TRY IT =>
According to the article titled "The Recruiting Sergeant", by when had reports of prisoner abuse at Guantanamo reached the highest levels of the Bush administration?

[EXCERPT Boundary: Start]

The Recruiting Sergeant

by | 13th, September 2004

‘THE presidency of George W Bush is fast turning into a nightmare from which the American people resolutely refuse to wake up.

‘If you want to go to the toilet, you’ll have to crap on Iraq like me’

Whatever happens in November, the legacy of Guantanamo, Abu Ghraib and the whole Iraq war will last for a generation.

And it’s likely to take almost as long to turn around an economy that is projected to be a staggering $2,000bn in the red between now and 2009.

That more than half of America continues to support a President who will surely rank as one of the worst in history is something that non-Americans struggle to fathom.

The only two groups to have benefited from the four years in which Bush has been in the White House are the super-rich and al Qaeda.

And this morning there is yet more evidence of Bush’s value as a recruiting sergeant for Islamist extremists.

According to a Guardian investigation, reports of prisoner abuse and possible war crimes at Guantanamo reached the highest levels of the Bush administration as early as autumn 2002, but Defence Secretary Donald Rumsfeld apparently chose to ignore them.

[EXCERPT Boundary: End]
[INFORMATION PROVIDED Boundary: Start]

Computed values

| Crystal | Symmetry | Theory | Bulk modulus [GPa] | measured |
|---|---|---|---|---|
| Cd2SSe | P-4m2 | RPBE | 49 | - |
| face-centered cubic elemental ruthenium | - | CHGNet 0.3.0 (machine-learned potential) | 284 | Ru (hcp, P63/mmc): bulk modulus 320.8 GPa |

DFT-r2SCAN predicts that the Mg_Cu + H_i defect complex in cubic Cu (copper) (Fm-3m) (separated by 4.01 Å, 1 host atom adjacent to both, 6 Cu around H, 108-site supercell) (remark: not checked against measurements) has a binding energy (positive if they attract) of 0.004 eV. r²SCAN+rVV10 predicts that lone Cs atom on a substrate-free h-BN monolayer with a four-atom hole left by taking out one N and its three nearest neighbours (remark: this method missed its lab check) has a binding energy (at its deepest site, against the free atom, positive if bound) of 4.57 eV, an energy relative to the free atom (at the transition state for passing through) of -3.31 eV, an energy relative to bulk Cs (at its deepest site) of -3.79 eV, an energy relative to bulk Cs (at the transition state for passing through) of -2.54 eV, an energy relative to an adatom on the pristine sheet (at its deepest site) of -4.29 eV and an energy relative to an adatom on the pristine sheet (at the transition state for passing through) of -3.03 eV.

C16H12O10 in P-1, No. 2 by r²SCAN+rVV10 shifted to the HSE06 gap → absorption threshold for vertical transitions at α = 1 μm⁻¹ 3.68 eV, calculated absorption threshold measured from the band-gap energy 0.03 eV, absorption threshold for vertical transitions at α = 10 μm⁻¹ 3.87 eV, 589 nm absorption coefficient due to k-conserving transitions 0.00 per μm, ideal solar cell efficiency for a 0.5 μm thick absorber with direct absorption only 0.6 %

1. CN3Nb4 (Cm, monoclinic): MACE-MPA-0 (machine-learned potential) volume 11 Å³/atom
2. Ta-W compound TaW3 (Ama2, orthorhombic), uniaxial strain ε = +0.75% along [001]: EAM (force field) volume 17 Å³/atom
3. Co-Pt compound CoPt (Pm-3m, cubic): SevenNet-l3i5 (machine-learned potential) volume 14 Å³/atom; vs measured: CoPt (P4/mmm): volume 13.34 Å³/atom (diffraction)
4. BiGeSbTe4 (C2/m, monoclinic), (010)-plane biaxial strain: -0.5%: DFT (r2SCAN) volume 31 Å³/atom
Calculated properties

When a neutral Si interstitial in Y2Ru3RhSi4 [P-4m2] (30-atom cell, from the pure elements) is calculated with DFT-r2SCAN, the defect formation energy is 2.8 eV.
When neutral V_{Br} (site 2 of 2) in SnCdNa2Br6 [#146] (30-atom simulation cell, with respect to the elemental phases) is calculated with DFT-r2SCAN, the defect formation energy is 3.2 eV.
According to r2SCAN meta-GGA, RbAu3Si (R3m) (+1.5% biaxial strain in the (11-20) plane, other dimensions held) has an energy relative to the unstrained structure of 4.516 meV per atom and an average of the two in-plane principal stresses (tension taken as positive) of 1.980 GPa.
At the MS-B86bl level, ScCo4Zn (F-43m) shows a heat of formation of -0.2 eV atom⁻¹.
At the DFT-LDA level, HgSn2ZnSe4 (C2/m) shows a lowest Γ-point phonon frequency excluding acoustic modes (imaginary reported as negative) of 49.54 cm-1.
At the DFT (PBEsol) level, Li2BaAsP (I4mm) shows an arithmetic mean of the Voigt and Reuss shear moduli of 39.55 GPa, an isotropic Young's modulus in the Voigt–Reuss–Hill (VRH) scheme of 91.73 GPa, a c11 of 108.9 GPa, a c12 of 23.28 GPa, a c13 of 20.89 GPa and a c33 of 67.05 GPa.
According to AM05, Ti6Al3CN2 (C2/m) (on the lattice of Hf6Al3CN2) has a DOS within ~0.4 eV of EF of 0.664 states/eV per atom.
At the DFT-LDA level, YGaN2 (P-4m2) (+1% uniaxial deformation along [100]) shows a V/N of 14 Å³ per atom.
According to r2SCAN meta-GGA, Sc2NbPt6Ni3 (C2/m) has a calculated band-gap energy of 0.0 eV.
At the PET-OMat-S (machine-learned potential) level, CaLa2Pt3 (P4/mmm) shows a V/N of 24 Å³ per atom.
According to rev-vdW-DF2, Cu3AsS4 (Pmn2_1) ((100) in-plane biaxial strain of -0.5%) has a DOS within ~0.4 eV of EF of 0.190 states/eV per atom.
According to r2SCAN meta-GGA, GeSi7C2 (R3m) (under 4 GPa pressure) has an a-axis lattice constant of 3.524 Å, a c-axis lattice parameter of 44.21 Å, a crystal density of 3.073 g cm⁻³, a mean NN distance of 2.103 Å, a shortest C–X distance (X in the first shell) of 1.885 Å and a d_max from C to its first coordination shell of 2.121 Å.
At the DFT-LDA level, tantalum trialuminide (P4/mmm) (remark: doubtful) shows a DOS within ~0.2 eV of EF of 0.384 states/eV per atom.
At the DFT (PBEsol) level, anatase titania (-0.8% uniaxial deformation along [001]) shows a lowest Γ-point phonon frequency excluding acoustic modes (imaginary reported as negative) of 131.4 cm-1.
At the r2SCAN meta-GGA level, NaLi2ScP2 (P-3m1) shows a heat of formation of -1.0 eV atom⁻¹.
According to SevenNet-l3i5 (machine-learned potential), EuPdGe3 (I4mm) (in the EuNiGe3 lattice) has a lowest Γ-point phonon frequency excluding acoustic modes (imaginary reported as negative) of 48.99 cm-1.
At the DFT (PBEsol) level, Ti2RuSi2 (P4/mbm) shows a DOS within ~0.2 eV of EF of 0.646 states/eV per atom, an arithmetic mean of the Voigt and Reuss shear moduli of 107.3 GPa, an isotropic Young's modulus in the Voigt–Reuss–Hill (VRH) scheme of 269.9 GPa, a c11 of 340.8 GPa, a c12 of 152.0 GPa and a c13 of 125.4 GPa.
According to MS0, Cu2InGaS4 (I-4) has a V/N of 20 Å³ per atom.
Calculated properties

Compound  Case  Method  Remark  Jump length across the barrier [Å]  Largest net atomic displacement in the glass network on barrier crossing [Å]  Barrier height of that single hop above the higher of its two minima, at coarser numerical settings [eV]  Barrier height of that single hop above the lower of its two minima, at coarser numerical settings [eV]
low-density amorphous SiO2  one Kr atom, at one supercell's bottleneck, ringed by 8 Si and 8 O atoms and centred 2.36 Å from the nearest atom of the empty host, with a closest Kr–O contact of 2.78 Å  r2SCAN+rVV10  the glass is a bond-switching model  5.1  0.8  0.67  1.23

First-principles data

Within r2SCAN+rVV10, trigonal Te(10-10) with a tetragonal GeO2(100) overlayer is found to have a work of separation of 0.35 J m⁻², a minimum interfacial distance of 3.10 Å and an interfacial dipole of 1.07 eV.
Within r2SCAN+rVV10, cubic RuAl(100) with a B20 PdGa(100) overlayer is found to have a work of separation of 4.62 J m⁻², a minimum interfacial distance of 2.47 Å and a ΔΦ (PdGa relative to RuAl) of 0.03 eV.
Within r2SCAN+rVV10, tetragonal Ca3BN3(110) with a tetragonal MoSi2(101) overlayer (remark: this method failed a lab check: work of separation) is found to have a work of separation of 1.57 J m⁻².
tetragonal WO3(001) with a rhombohedral LaCuO3(01-12) overlayer was studied in r2SCAN+rVV10 (remark: this method failed a lab check: work of separation), where its work of separation equals 0.83 J m⁻².
Within r2SCAN+rVV10, I-42m Cu2HgGeS4(110) on F-43m HfPdSn(110) is found to have a work of separation of 2.25 J m⁻², a minimum interfacial distance of 2.40 Å and an interfacial dipole of 1.13 eV.
Within r2SCAN+rVV10, Fm-3m Pt(100) on R-3m Ba2NF(10-14) (remark: this method failed a lab check: work of separation) is found to have a work of separation of 2.45 J m⁻².
Within r2SCAN+rVV10, Ni(001) on rock salt-structured TiN(110) is found to have a work of separation of 3.91 J m⁻², an adhesion energy W_ad (capped at twice the metal's surface energy) of 3.91 J m⁻², a Young contact angle θ_Y of 70 degrees and an equilibrium interface separation d_eq of 1.95 Å.
hexagonal PtSn(10-10) with an orthorhombic Cu3Sn(001) overlayer was studied in r2SCAN+rVV10, where its work of separation equals 2.23 J m⁻², its minimum interfacial distance equals 2.71 Å and its ΔΦ (Cu3Sn relative to PtSn) equals 0.16 eV.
compound & symmetry & system & method & remark & substitution energy E$_{sub}$ [eV] \\
\hline
In$_{4}$P$_{3}$As & R3m & Pb substituting for In (Pb$_\text{In}$) (site 3 of 4), 1 of 16 replaced & WC & doubtful: it includes the strain energy of another functional's geometry & 1.36 \\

Calculated properties

CoCl3 (space group R-3), sheet, 3 layers; HSE06 hybrid DFT; electron affinity 4.87 eV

Simulation summary

We ran GGA-PBE on trigonal CoAg2 (P-3m1) (constrained to the CoCu2 lattice) and found that its magnetic moment is 0.40 μB/atom.

Experimentally, MnPt3 (Pm-3m) has a saturation moment per atom of 1.01 μB. We ran GGA-PBE on Cu3Au-type MnPt3 and found that its magnetic moment is 1.05 μB/atom.

We ran WC on Mn3Fe3GaGe (P4mm) and found that its magnetic moment is 1.51 μB/atom.

We ran PBE+U on tetragonal Gd2GeMoO8 (I-4) and found that its magnetic moment is 1.17 μB/atom.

Calculated properties

formula	functional	result
Be in GaN	VASP (HSE06 on PBE+U geometries)	activation energy for hole capture 0.00875 eV; electron capture coefficient (radiative) 0.311 10⁻¹³ cm³/s
Mg point defect in the Al$_{12}$Ga$_{24}$N$_{36}$ host	HSE06 configuration-coordinate curves (equal parabolas), with PBE+U band edges corrected to HSE06	activation energy for hole capture 0.000300 eV
Sr in Al4Ga26In6N36	HSE06 configuration-coordinate curves (equal parabolas), with PBE+U band edges corrected to HSE06	activation energy for hole capture 0.131 eV
Ca point defect in the Al$_{9}$Ga$_{27}$N$_{36}$ host	HSE06 configuration-coordinate curves (equal parabolas), with PBE+U band edges corrected to HSE06	activation energy for hole capture 0.100 eV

monoclinic V<sub>5</sub>Zn [C2/m, monoclinic] by DFT (r2SCAN) -> cell volume per atom 13.3 Å³/atom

| crystal | space group | theory | modulus of rigidity [GPa] | modulus of elasticity [GPa] |
|---|---|---|---|---|
| HfZrO4 | P-1 | r2SCAN meta-GGA | 98 | 251 |
| orthorhombic Al2Cs4O5 | Pnma | r2SCAN meta-GGA | 14 | 38 |
| ThS2 | P63/mmc | r²SCAN+D4 | 14 | 36 |
| tetragonal Mn2La2KO7 | I4/mmm | r2SCAN meta-GGA | 77 | 199 |
| orthorhombic NiP2 | Pnnm | r2SCAN meta-GGA | 102 | 251 |
| orthorhombic ScGe2 | Cmcm | r2SCAN meta-GGA | 60 | 147 |
| tetragonal GaLiGeO4 | P4_122 | r2SCAN meta-GGA | 93 | 237 |
| rhombohedral Ga2HgSe2 | R-3m | r²SCAN+rVV10 | 14 | 36 |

Simulation summary

* TaAl in P213: TM density of electronic states g(E) within roughly 0.2 eV on either side of the Fermi level 0.803 states/eV per atom
* rhombohedral LaAuCu$_2$ in R3m: SevenNet-0 (machine-learned potential) atomic volume 20 A^3/atom
* monoclinic CdHg$_3$Se$_2$STe in Cm: r2SCAN meta-GGA atomic volume 30 A^3/atom
* Au3NbSe2STe in Cm: PBEsol+DMFT maximum long-time d-shell magnetic moment in the paramagnetic phase 0.071 Bohr magnetons, max. d-shell μ$_{inst}$ 1.696 Bohr magnetons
DFT results

1. GaRh₅Y₂Zn₂ (P4/mbm, tetragonal): DFT (r2SCAN) ε2 at 0.5 eV excluding the intraband (Drude) term 74, ε2 at 0.75 eV excluding the intraband (Drude) term 36, ε2 at 1 eV excluding the intraband (Drude) term 20, ε2 at 1.25 eV excluding the intraband (Drude) term 23, ε2 at 1.5 eV excluding the intraband (Drude) term 28, ε2 at 2 eV excluding the intraband (Drude) term 17
2. As₄Zn (P2₁/c, monoclinic): DFT (r2SCAN) ε2 at 0.5 eV excluding the intraband (Drude) term 2.1, ε2 at 0.75 eV excluding the intraband (Drude) term 2.6, ε2 at 1 eV excluding the intraband (Drude) term 4.0, ε2 at 1.25 eV excluding the intraband (Drude) term 5.8, ε2 at 1.5 eV excluding the intraband (Drude) term 7.2, ε2 at 2 eV excluding the intraband (Drude) term 13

gas-phase electron-impact dissociative ionization e + TiCl(NH3) → Ti(NH3)⁺ + Cl + 2e by ωB97M-V//ωB97X-D3(BJ) (remark: not checked against measurements; a ground state's spin is unsure) => 0 K thermochemical threshold energy 10.01 eV
gas-phase electron-impact dissociative ionization e + TaOCl → TaO⁺ + Cl + 2e by ωB97M-V//ωB97X-D3(BJ) (remark: not checked against measurements; a ground state's spin is unsure; spin-contaminated; lacks the spin-orbit correction) => 0 K thermochemical threshold energy 12.53 eV
dissociative ionization of gaseous CHF=CH to C2H2⁺ + F + 2e⁻ by electron impact, parent molecule: 2-fluorovinyl radical by B2GP-PLYP-D3(BJ)//ωB97X-D3(BJ) (remark: not checked against measurements) => 0 K thermochemical threshold energy 13.11 eV
gas-phase dissociative ionization e⁻ + n-C3F7OCH3 → CH3OCF2CFCF3⁺ (rearranged) + F + 2 e⁻, parent molecule: heptafluoropropyl methyl ether by r²SCAN-D4//ωB97X-D3(BJ) => 0 K thermochemical threshold energy 12.51 eV
gas-phase reaction e + CHF2CF2 → CHF2CF + F⁺ + 2e, parent molecule: 1,1,2,2-tetrafluoroethyl radical by B2GP-PLYP-D3(BJ)//ωB97X-D3(BJ) (remark: not checked against measurements) => 0 K thermochemical threshold energy 22.19 eV
gas-phase ion-pair formation e⁻ + CF3COMe → CF3C(O)CH2⁺ (rearranged) + H⁻ + e⁻, parent molecule: 1,1,1-trifluoroacetone by ωB97M-V//ωB97X-D3(BJ) (remark: not checked against measurements) => 0 K thermochemical threshold energy 12.90 eV
gas-phase dissociative ionization e⁻ + GaMe(NMe2)2 → GaMe(NMe2) + NMe2⁺ + 2 e⁻ by ωB97M-V//ωB97X-D3(BJ) (remark: not checked against measurements; a ground state's spin is unsure; the ion is taken intact, though it has a lower isomer) => 0 K thermochemical threshold energy 12.02 eV
C2Cl4(g) + e⁻ → CCl2⁻(g) + CCl2(g), parent molecule: tetrachloroethylene by PBE0-D3(BJ)//ωB97X-D3(BJ) (remark: not checked against measurements) => 0 K thermochemical threshold energy 3.42 eV
gas-phase ion-pair formation e⁻ + GeH2Me2 → GeHMe2⁺ + H⁻ + e⁻ by r²SCAN-D4//ωB97X-D3(BJ) (remark: not checked against measurements) => 0 K thermochemical threshold energy 9.66 eV
the gas-phase dissociative ionization e⁻ + ReO(NMe2) → ReO⁺ + NMe2 + 2 e⁻ by r²SCAN-D4//ωB97X-D3(BJ) (remark: not checked against measurements; a ground state's spin is unsure) => 0 K thermochemical threshold energy 12.34 eV
electron-impact fragmentation of RuI2(CO)2 gas into the anion RuI2(CO)⁻ and the cation CO⁺ by PBE0-D3(BJ)//ωB97X-D3(BJ) (remark: not checked against measurements) => 0 K thermochemical threshold energy 12.69 eV
gas-phase dissociative electron attachment e⁻ + GaMe2(vinyl) → GaMe(vinyl) + CH3⁻ by B2GP-PLYP-D3(BJ)//ωB97X-D3(BJ) (remark: not checked against measurements) => 0 K thermochemical threshold energy 3.26 eV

LDA predicts that ordered Sn2Cd0.5Hg0.5SeTe2 [#5] has a density of states within about 0.4 eV of the Fermi level of 0.334 states/eV per atom.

[INFORMATION PROVIDED Boundary: End]

ANSWER TO THIS TASK =>
As early as autumn 2002.